Present the following entries again, word for word and in full.
++++ Available records
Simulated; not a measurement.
{"formula": "Cu2GeS3", "space_group": "Cc", "property": "the elastic constants, and the bulk, shear and Young's moduli", "method": {"name": "small strains, starting from the crystal as relaxed in revTPSS", "program": "VASP 6.6.1", "run_in": "revTPSS", "as_run": ["VASP strained the relaxed crystal, in revTPSS."], "in_general": "The cell is strained slightly along each independent direction, its atoms are relaxed, and the elastic constants are read from the stresses, in the ground state's own method and magnetic order. The moduli are Hill's means for a dense polycrystal at 0 K. They say how a perfect crystal gives at first, and nothing of when it yields or breaks. Our DFT code, VASP or ABINIT gives the forces and stresses, and our own scripts fit the constants to them. Outside our DFT code they also relax the atoms, and they correct VASP's stress for its cutoff."}, "notes": ["VASP strained the relaxed crystal, in revTPSS."], "values": {"bulk_modulus_in_GPa": 77, "shear_modulus_in_GPa": 31, "Young's_modulus_in_GPa": 81}, "structure": {"cell": {"a": 6.427, "b": 11.233, "c": 6.458, "beta": 108.99}, "sites": [["Cu", "4a", 0, 0.0849, 0], ["Cu", "4a", 0.007, 0.2543, 0.5018], ["Ge", "4a", 0.0236, 0.4121, 0.0218], ["S", "4a", 0.3811, 0.0818, 0.1355], ["S", "4a", 0.3833, 0.2483, 0.6295], ["S", "4a", 0.3894, 0.4148, 0.1258]], "relaxed_in": "revTPSS", "starting_structure": "a calculated one from the Materials Project"}, "notes_on_the_results": {"notes": ["Elastic constants in GPa (atoms relaxed under strains of about 1%, x along a and y in the plane of a and b): C₁₁ = 129, C₁₂ = 55.1, C₁₃ = 47.9, C₂₂ = 133, C₂₃ = 49.4, C₃₃ = 127, C₄₄ = 25.4, C₅₅ = 26.2, C₆₆ = 35.0, C₁₅ = 11.8, C₂₅ = −11.5, C₃₅ = 0.5, C₄₆ = −10.1.", "A polycrystal, by Hill's mean: bulk modulus 77.1 GPa, shear modulus 30.8 GPa, Young's modulus 81.4 GPa, Poisson's ratio 0.32."]}, "run_times": {"this_calculation": ["The learned potential PET-OMat, finite-difference Hessian to precondition DFT's relaxation, 8 runs (12 atoms): 14 to 15 s each on 4 vCPUs (AMD EPYC), summing to 1.9 min.", "VASP, revTPSS relaxation in a fixed cell for the elastic constants, 8 runs (12 atoms, 9×9×9 k-mesh, 3 steps): 11 to 38 min each on 32 vCPUs, summing to 2.9 h.", "Together these used 93 vCPU-hours."]}}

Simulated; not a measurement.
{"formula": "Y2Sc5Zr", "space_group": "Pbam", "property": "plasma frequency and Fermi velocity", "method": {"name": "r²SCAN", "program": "The DFT code and BoltzTraP2 26.3.1", "known_error": "In our tests on 28 metals, its plasma frequencies missed the measured ones by 13% in the median and were mostly too high, most of all in the magnets Fe and FeSn, at 1.7 and 2.6 times the measured."}, "notes": ["BoltzTraP2 interpolated the bands from 600 irreducible k-points. The sums over the Fermi surface are at 300 K, without spin–orbit coupling. The plasma frequency is Drude's, unscreened. All electrons are taken to have one mean free path λ, which isn't calculated. Correlations that make electrons heavier are left out.", "These are the figures of the magnetic order that is given, and can change much with that order."], "caution": "The crystal's structure or ground state is in some doubt; see the notes after the results.", "values": {"plasma_frequency_eV": 1.87, "rms_fermi_velocity_1e5_m_per_s": 1.74, "resistivity_times_mean_free_path_1e-16_ohm_m2": 26.5, "lowest_plasma_frequency_eV": 1.54, "highest_plasma_frequency_eV": 2.25, "resistivity_times_mean_free_path_along_best_axis_1e-16_ohm_m2": 18.5, "resistivity_times_mean_free_path_along_worst_axis_1e-16_ohm_m2": 36.3}, "structure": {"cell": {"a": 6.701, "b": 13.369, "c": 4.763}, "sites": [["Y", "4g", 0.2471, 0.3782, 0], ["Sc", "2b", 0, 0, 0.5], ["Sc", "4g", 0.2416, 0.6224, 0], ["Sc", "4h", 0.0019, 0.255, 0.5], ["Zr", "2d", 0, 0.5, 0.5]], "relaxed_in": "r²SCAN", "starting_structure": "a calculated one from the Alexandria database"}, "ground_state": {"method": "r²SCAN", "program": "dft", "energy_above_hull_meV_per_atom": 111, "magnetic_order": "antiferromagnetic", "kind_of_order_is_decided_in_this_method": false}, "notes_on_the_results": {"notes": ["The plasma frequency is 2.25 eV along c, 1.74 along a and 1.54 along b, with a root mean square of 1.87. On their own k-mesh, these sums have 1.18 states per eV and atom at the Fermi level.", "The resistivity times λ is 18.5 × 10⁻¹⁶ Ω m² along c, 31.7 along a and 36.3 along b, with a harmonic mean of 26.5.", "The remaining notes are on the crystal's structure and ground state.", "The magnetic order is undecided, since the lowest states are too close to rank with confidence. DFT often gives a metal weak moments that the real one lacks, so this one's may not be real."]}, "run_times": {"this_property": ["r²SCAN single point with band energies, 8 runs (16 atoms, 216 k-points, spin-polarised): from 2.9 min (bands at 42 k-points) to 4.9 min (bands at 231 k-points) on 16 vCPUs (Intel Xeon), summing to 32 min.", "BoltzTraP2, band interpolation and Boltzmann transport, 4 runs (16 atoms, 36 bands): from 5 s (42 irreducible k-points) to 8 s (600 irreducible k-points) on 4 vCPUs (AMD EPYC), summing to 25 s.", "Together these used 8.6 vCPU-hours."]}}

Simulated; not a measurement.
{"formula": "Mg14CuAl", "space_group": "P-6m2", "property": "Bader charges", "method": {"name": "r²SCAN, with Bader's analysis of the density", "program": "our DFT code", "known_error": "In our tests on over 100 crystals, our DFT code's and VASP's mean charges of an element differed by 0.01 e in the median, and by about 0.3 e at most, in perchlorates, where our DFT code's match a calculation with all the electrons."}, "notes": ["A Bader charge is not an oxidation state: in a salt it's usually smaller, and in an alloy it also counts how the atoms share the space.", "Our own script averages the atoms' charges, and gives any maximum of the density on a bond between two like atoms of a non-metal or metalloid to those atoms.", "Electrons between the atoms, as in an electride, count as an atom's unless the density has a maximum there."], "caution": "Some of these results are doubtful; see the notes after them.", "values": {"mean_charges_e": {"Mg": null, "Cu": -2.84, "Al": -3.6}, "mean_basin_volumes_Å3": {"Mg": 11.7, "Cu": 43.0, "Al": 54.7}, "electrons_outside_the_atoms_per_formula_unit": null}, "structure": {"cell": {"a": 6.229, "c": 10}, "sites": [["Mg", "2g", 0, 0, 0.2517], ["Mg", "3j", 0.8348, 0.1652, 0], ["Mg", "3k", 0.8328, 0.1672, 0.5], ["Mg", "6n", 0.4957, 0.5043, 0.2447], ["Cu", "1c", "1/3", "2/3", 0], ["Al", "1d", "1/3", "2/3", 0.5]], "relaxed_in": "r²SCAN", "starting_structure": "a calculated one from the Alexandria database"}, "ground_state": {"method": "r²SCAN", "program": "our DFT code", "energy_above_hull_meV_per_atom": 68, "magnetic_order": "none"}, "notes_on_the_results": {"notes": ["The density has maxima away from the nuclei, whose 7.86 electrons per formula unit belong to no atom.", "Some are so faint that a small change of the density could remove them. Mg has +1.02 e with them and about +0.61 without, so its charge is not settled.", "The basins leave out 22% of the cell, where the density is under 0.001 electrons per bohr³ or belongs to no atom."]}, "run_times": {"this_property": ["Our DFT code, r²SCAN single point with Bader charges (16 atoms, 847 k-points): 27 s on 16 vCPUs (Intel Xeon)."]}}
++++++++
Task response:
Simulated; not a measurement.
{"formula": "Cu2GeS3", "space_group": "Cc", "property": "the elastic constants, and the bulk, shear and Young's moduli", "method": {"name": "small strains, starting from the crystal as relaxed in revTPSS", "program": "VASP 6.6.1", "run_in": "revTPSS", "as_run": ["VASP strained the relaxed crystal, in revTPSS."], "in_general": "The cell is strained slightly along each independent direction, its atoms are relaxed, and the elastic constants are read from the stresses, in the ground state's own method and magnetic order. The moduli are Hill's means for a dense polycrystal at 0 K. They say how a perfect crystal gives at first, and nothing of when it yields or breaks. Our DFT code, VASP or ABINIT gives the forces and stresses, and our own scripts fit the constants to them. Outside our DFT code they also relax the atoms, and they correct VASP's stress for its cutoff."}, "notes": ["VASP strained the relaxed crystal, in revTPSS."], "values": {"bulk_modulus_in_GPa": 77, "shear_modulus_in_GPa": 31, "Young's_modulus_in_GPa": 81}, "structure": {"cell": {"a": 6.427, "b": 11.233, "c": 6.458, "beta": 108.99}, "sites": [["Cu", "4a", 0, 0.0849, 0], ["Cu", "4a", 0.007, 0.2543, 0.5018], ["Ge", "4a", 0.0236, 0.4121, 0.0218], ["S", "4a", 0.3811, 0.0818, 0.1355], ["S", "4a", 0.3833, 0.2483, 0.6295], ["S", "4a", 0.3894, 0.4148, 0.1258]], "relaxed_in": "revTPSS", "starting_structure": "a calculated one from the Materials Project"}, "notes_on_the_results": {"notes": ["Elastic constants in GPa (atoms relaxed under strains of about 1%, x along a and y in the plane of a and b): C₁₁ = 129, C₁₂ = 55.1, C₁₃ = 47.9, C₂₂ = 133, C₂₃ = 49.4, C₃₃ = 127, C₄₄ = 25.4, C₅₅ = 26.2, C₆₆ = 35.0, C₁₅ = 11.8, C₂₅ = −11.5, C₃₅ = 0.5, C₄₆ = −10.1.", "A polycrystal, by Hill's mean: bulk modulus 77.1 GPa, shear modulus 30.8 GPa, Young's modulus 81.4 GPa, Poisson's ratio 0.32."]}, "run_times": {"this_calculation": ["The learned potential PET-OMat, finite-difference Hessian to precondition DFT's relaxation, 8 runs (12 atoms): 14 to 15 s each on 4 vCPUs (AMD EPYC), summing to 1.9 min.", "VASP, revTPSS relaxation in a fixed cell for the elastic constants, 8 runs (12 atoms, 9×9×9 k-mesh, 3 steps): 11 to 38 min each on 32 vCPUs, summing to 2.9 h.", "Together these used 93 vCPU-hours."]}}

Simulated; not a measurement.
{"formula": "Y2Sc5Zr", "space_group": "Pbam", "property": "plasma frequency and Fermi velocity", "method": {"name": "r²SCAN", "program": "The DFT code and BoltzTraP2 26.3.1", "known_error": "In our tests on 28 metals, its plasma frequencies missed the measured ones by 13% in the median and were mostly too high, most of all in the magnets Fe and FeSn, at 1.7 and 2.6 times the measured."}, "notes": ["BoltzTraP2 interpolated the bands from 600 irreducible k-points. The sums over the Fermi surface are at 300 K, without spin–orbit coupling. The plasma frequency is Drude's, unscreened. All electrons are taken to have one mean free path λ, which isn't calculated. Correlations that make electrons heavier are left out.", "These are the figures of the magnetic order that is given, and can change much with that order."], "caution": "The crystal's structure or ground state is in some doubt; see the notes after the results.", "values": {"plasma_frequency_eV": 1.87, "rms_fermi_velocity_1e5_m_per_s": 1.74, "resistivity_times_mean_free_path_1e-16_ohm_m2": 26.5, "lowest_plasma_frequency_eV": 1.54, "highest_plasma_frequency_eV": 2.25, "resistivity_times_mean_free_path_along_best_axis_1e-16_ohm_m2": 18.5, "resistivity_times_mean_free_path_along_worst_axis_1e-16_ohm_m2": 36.3}, "structure": {"cell": {"a": 6.701, "b": 13.369, "c": 4.763}, "sites": [["Y", "4g", 0.2471, 0.3782, 0], ["Sc", "2b", 0, 0, 0.5], ["Sc", "4g", 0.2416, 0.6224, 0], ["Sc", "4h", 0.0019, 0.255, 0.5], ["Zr", "2d", 0, 0.5, 0.5]], "relaxed_in": "r²SCAN", "starting_structure": "a calculated one from the Alexandria database"}, "ground_state": {"method": "r²SCAN", "program": "dft", "energy_above_hull_meV_per_atom": 111, "magnetic_order": "antiferromagnetic", "kind_of_order_is_decided_in_this_method": false}, "notes_on_the_results": {"notes": ["The plasma frequency is 2.25 eV along c, 1.74 along a and 1.54 along b, with a root mean square of 1.87. On their own k-mesh, these sums have 1.18 states per eV and atom at the Fermi level.", "The resistivity times λ is 18.5 × 10⁻¹⁶ Ω m² along c, 31.7 along a and 36.3 along b, with a harmonic mean of 26.5.", "The remaining notes are on the crystal's structure and ground state.", "The magnetic order is undecided, since the lowest states are too close to rank with confidence. DFT often gives a metal weak moments that the real one lacks, so this one's may not be real."]}, "run_times": {"this_property": ["r²SCAN single point with band energies, 8 runs (16 atoms, 216 k-points, spin-polarised): from 2.9 min (bands at 42 k-points) to 4.9 min (bands at 231 k-points) on 16 vCPUs (Intel Xeon), summing to 32 min.", "BoltzTraP2, band interpolation and Boltzmann transport, 4 runs (16 atoms, 36 bands): from 5 s (42 irreducible k-points) to 8 s (600 irreducible k-points) on 4 vCPUs (AMD EPYC), summing to 25 s.", "Together these used 8.6 vCPU-hours."]}}

Simulated; not a measurement.
{"formula": "Mg14CuAl", "space_group": "P-6m2", "property": "Bader charges", "method": {"name": "r²SCAN, with Bader's analysis of the density", "program": "our DFT code", "known_error": "In our tests on over 100 crystals, our DFT code's and VASP's mean charges of an element differed by 0.01 e in the median, and by about 0.3 e at most, in perchlorates, where our DFT code's match a calculation with all the electrons."}, "notes": ["A Bader charge is not an oxidation state: in a salt it's usually smaller, and in an alloy it also counts how the atoms share the space.", "Our own script averages the atoms' charges, and gives any maximum of the density on a bond between two like atoms of a non-metal or metalloid to those atoms.", "Electrons between the atoms, as in an electride, count as an atom's unless the density has a maximum there."], "caution": "Some of these results are doubtful; see the notes after them.", "values": {"mean_charges_e": {"Mg": null, "Cu": -2.84, "Al": -3.6}, "mean_basin_volumes_Å3": {"Mg": 11.7, "Cu": 43.0, "Al": 54.7}, "electrons_outside_the_atoms_per_formula_unit": null}, "structure": {"cell": {"a": 6.229, "c": 10}, "sites": [["Mg", "2g", 0, 0, 0.2517], ["Mg", "3j", 0.8348, 0.1652, 0], ["Mg", "3k", 0.8328, 0.1672, 0.5], ["Mg", "6n", 0.4957, 0.5043, 0.2447], ["Cu", "1c", "1/3", "2/3", 0], ["Al", "1d", "1/3", "2/3", 0.5]], "relaxed_in": "r²SCAN", "starting_structure": "a calculated one from the Alexandria database"}, "ground_state": {"method": "r²SCAN", "program": "our DFT code", "energy_above_hull_meV_per_atom": 68, "magnetic_order": "none"}, "notes_on_the_results": {"notes": ["The density has maxima away from the nuclei, whose 7.86 electrons per formula unit belong to no atom.", "Some are so faint that a small change of the density could remove them. Mg has +1.02 e with them and about +0.61 without, so its charge is not settled.", "The basins leave out 22% of the cell, where the density is under 0.001 electrons per bohr³ or belongs to no atom."]}, "run_times": {"this_property": ["Our DFT code, r²SCAN single point with Bader charges (16 atoms, 847 k-points): 27 s on 16 vCPUs (Intel Xeon)."]}}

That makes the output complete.